**PROBLEM TO WORK ON**
According to the Bow-2000 product description, how many Bow-2000 machines does a Bow Pod64 contain?

**PROVIDED PASSAGE**
=====

2. Product description

2.1. Bow-2000 in Bow Pod systems

Graphcore’s Bow-2000 IPU-Machine is designed to support scale-up and scale-out machine intelligence compute. The Bow Pod reference designs, based on the Bow-2000, deliver scalable building blocks for the Bow Pod systems range of products: Bow Pod16 (4 Bow-2000 machines directly attach to a single host server), Bow Pod64 (16 Bow-2000 machines in a switched system with 1-4 host servers), and Bow Pod256 (64 Bow-2000 machines in a switched system with 4-16 host servers). Bow Pod1024 is currently available for early access.

Virtualization and provisioning software allow the AI compute resources to be elastically allocated to users and be grouped for both model-parallel and data-parallel AI compute in all Bow Pod systems, supporting multiple users and mixed workloads as well as single systems for large models.

Bow Pod system level products, including Bow-2000 machines, host servers and network switches, are available from Graphcore channel partners globally. Customers can select their preferred server brand from a range of leading server vendors. There are multiple host servers from different vendors approved for use in Bow Pod systems, see the approved server list for details. The disaggregated host architecture allows for different server requirements based on workload.

The Bow-2000 is backwards compatible with the IPU-M2000™ IPU-Machine and has up to 40% performance improvement and up to 16% more power efficiency for real world AI workloads compared to the IPU-M2000 with no code changes.

=====

**LISTED RECORDS**
Calculated properties

crystal; symmetry; theory; result; measured
ordered Sc0.2Al0.8N; Imm2; DFT-r2SCAN; "Voigt–Reuss–Hill shear modulus 98.91 GPa; Hill Young's modulus E_H 253.8 GPa; ν (Hill average) 0.283; speed of sound (longitudinal, polycrystalline) 9.928 km/s; S-wave velocity of the polycrystalline material 5.460 km/s"; -
Ti2CrSiC4; P3m1; PET-OMat-S (machine-learned potential); "Voigt–Reuss–Hill shear modulus 65.29 GPa; Hill Young's modulus E_H 173.6 GPa; single-crystal elastic constant C11 291.2 GPa; single-crystal elastic constant C12 132.6 GPa; single-crystal elastic constant C13 124.1 GPa; single-crystal elastic constant C33 206.2 GPa"; -
Cu5Ge; C2/m; MACE-MPA-0 (machine-learned potential); "Voigt–Reuss–Hill shear modulus 35.29 GPa; Hill Young's modulus E_H 96.67 GPa; ν (Hill average) 0.369; speed of sound (longitudinal, polycrystalline) 4.444 km/s; S-wave velocity of the polycrystalline material 2.022 km/s; Debye characteristic temperature from elastic data 292.3 K"; -
Sc4H11F; Cm; PET-MAD-S 1.6 (machine-learned potential); "Voigt–Reuss–Hill shear modulus 54.13 GPa; Hill Young's modulus E_H 133.8 GPa; ν (Hill average) 0.236; speed of sound (longitudinal, polycrystalline) 7.520 km/s; S-wave velocity of the polycrystalline material 4.421 km/s; Debye characteristic temperature from elastic data 733.5 K"; -
Ta4Mo3Ir; Pmmm; PET-MAD-S 1.6 (machine-learned potential); "Voigt–Reuss–Hill shear modulus 93.49 GPa; Hill Young's modulus E_H 242.2 GPa; ν (Hill average) 0.295; speed of sound (longitudinal, polycrystalline) 4.612 km/s; S-wave velocity of the polycrystalline material 2.485 km/s; Debye characteristic temperature from elastic data 324.4 K"; -
Mg2Cu2Si3; C2/m; PET-OMat-S (machine-learned potential); "Voigt–Reuss–Hill shear modulus 19.68 GPa; Hill Young's modulus E_H 54.64 GPa; ν (Hill average) 0.388; speed of sound (longitudinal, polycrystalline) 5.196 km/s; S-wave velocity of the polycrystalline material 2.222 km/s; Debye characteristic temperature from elastic data 300.1 K"; -
TlLaTe2; R-3m; MACE-MPA-0 (machine-learned potential); "Voigt–Reuss–Hill shear modulus 15.39 GPa; Hill Young's modulus E_H 39.27 GPa; single-crystal elastic constant C11 54.44 GPa; single-crystal elastic constant C12 17.24 GPa; single-crystal elastic constant C13 19.47 GPa; single-crystal elastic constant C33 43.17 GPa"; -
δ-tantalum nitride; -; PET-OMAD-S (machine-learned potential); "Voigt–Reuss–Hill shear modulus 152.6 GPa; Hill Young's modulus E_H 402.9 GPa; single-crystal elastic constant C11 729.1 GPa; single-crystal elastic constant C12 195.8 GPa; single-crystal elastic constant C44 103.1 GPa; ν (Hill average) 0.320"; TaN (hcp): Young's modulus 575.6 GPa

=====

**ANSWER TO THIS PROBLEM**
16 Bow-2000 machines